I'm trying to perform this process, imagine to have the following and I want to obtain col4. :
Col1 | Col2 | Col3 | Col 4 | Col 5 |
---|---|---|---|---|
SF | 123 | QW | QW, BF | 1 |
SF | 456 | AF | AF | 2 |
SO | xxx | AF | AF, BF | 3 |
SO | yyy | GD | GD | 4 |
SF | 123 | BF | QW, BF | 1 |
RE | xxx | BF | AF, BF | 5 |
For the purpose of aggragation I'm using these 2 lines of code:
df[df['col1']!='SF'].groupby(['Col2']).agg({'Col3' : lambda x: ','.join(x.unique())})
df[df['col1']=='SF'].groupby(['Col2','Col5']).agg({'Col3':','.join})

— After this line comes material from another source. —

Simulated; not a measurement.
{"formula": "Cs2PaUSe6", "space_group": "Fm-3m", "property": "electric field gradients and quadrupole couplings", "method": {"name": "r²SCAN+rVV10", "program": "dft", "known_error": "In our tests on 74 crystals, none a known magnet or with a U, 83 quadrupole couplings lay typically 10% from the measured ones, but small ones can be far off, and in four salts with nearly degenerate d orbitals Fe's Mössbauer splittings were mostly 1.6 to 3 times too large."}, "notes": ["The gradients are for atoms at rest. Vzz is the tensor's principal value of largest size.", "Spin–orbit coupling is left out, which can move the gradients at and beside Pa and U. In our tests it moved some heavy elements' by next to nothing, and Bi's in Bi₂Se₃ by over half.", "The gradients are those of the magnetic state, whose order, uneven filling of the orbitals or slight distortion can give a site a gradient or an asymmetry that the structure's symmetry forbids. Where it makes a site's atoms differ, the largest is given.", "The remaining notes are on the crystal's structure and ground state.", "Few compounds of Pa have been made, so a missing competing phase is likelier than usual.", "A partly filled 5f shell has several states in r²SCAN, and a calculation can end in one that is up to 0.1 eV per atom above the lowest, with another gap and another ranking of the magnetic orders.", "The ground state's moments on uranium are the spins alone, without the orbital moments that spin–orbit coupling brings. The real moments on uranium, and their order, may be quite different, or they may vanish.", "r²SCAN puts the filled 5f levels of uranium too high and the empty ones too low, so the real gap may be much wider than r²SCAN's.", "With spin–orbit coupling a gap in r²SCAN+rVV10 is usually too narrow, so it needn't be nearer the real one than the gap without.", "r²SCAN+rVV10 can choose the wrong magnetic order, or give one to a crystal that really has none."], "caution": "The crystal's structure or ground state is in some doubt; see the notes after the results.", "structure": {"cell": {"a": 10.948}, "sites": [["Cs", "8c", 0.25, 0.25, 0.25], ["Pa", "4a", 0, 0, 0], ["U", "4b", 0.5, 0.5, 0.5], ["Se", "24e", 0.2508, 0, 0]], "relaxed_in": "r²SCAN+rVV10", "starting_structure": "a calculated one from the Alexandria database"}, "values": {"sites": {"Cs": {"Vzz_1e21_V_per_m2": 0.0}, "Pa": {"Vzz_1e21_V_per_m2": null}, "U": {"Vzz_1e21_V_per_m2": null}, "Se": {"Vzz_1e21_V_per_m2": -0.6, "asymmetry": 0.01, "Vzz_axis": "along ⟨100⟩ (along its bonds to Pa and U)"}}}, "ground_state": {"method": "r²SCAN+rVV10", "program": "dft", "energy_above_hull_meV_per_atom": 1, "magnetic_order": "antiferromagnetic"}, "notes_on_the_results": {"notes": ["In 10²¹ V/m², Vzz comes out as +0.12 (asymmetry 0.00) at Pa and +0.01 (asymmetry 0.00) at U. That isn't given as a value, since the f shell may be partly filled, and this calculation can't be relied on for which of its orbitals are filled.", "Among the atoms of Se, Vzz lies along 3 different directions.", "By Löwdin's projections, Se's p orbital along the axis of Vzz holds 1.40 electrons, and the two across it 1.50 each on average. These counts move charge from anions to cations, so they compare only between sites with like neighbours, and to about 0.03 electron. In our tests an imbalance of under 0.2 electron followed the gradient poorly.", "The remaining notes are on the crystal's structure and ground state.", "The ground state's band edges weren't searched for again with spin–orbit coupling, so its gap with that may be too wide."]}, "run_times": {"this_property": ["r²SCAN+rVV10 single point with electric field gradients (20 atoms, 64 k-points, spin-polarised): 84 s on 16 vCPUs (Intel Xeon).", "r²SCAN+rVV10 single point (20 atoms, 64 k-points, spin-polarised): 57 s on 16 vCPUs (AMD EPYC).", "Together these used 38 vCPU-minutes."]}}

But I don't know how to put them on df. I tried also a merge but didn't work. I only hope to have been clear!!
Thanks so much in advance
EDIT 1 Sorry for not being clear. Before to perform any line of code I have Col1, Col2, Col3, Col5. Col4 is the output I would like to obtain.
CodePudding user response:
You transform
instead of agg
to assign back to the original DataFrame:
df["Col4"] = df.groupby("Col2")["Col3"].transform(lambda x: ", ".join(x.unique()))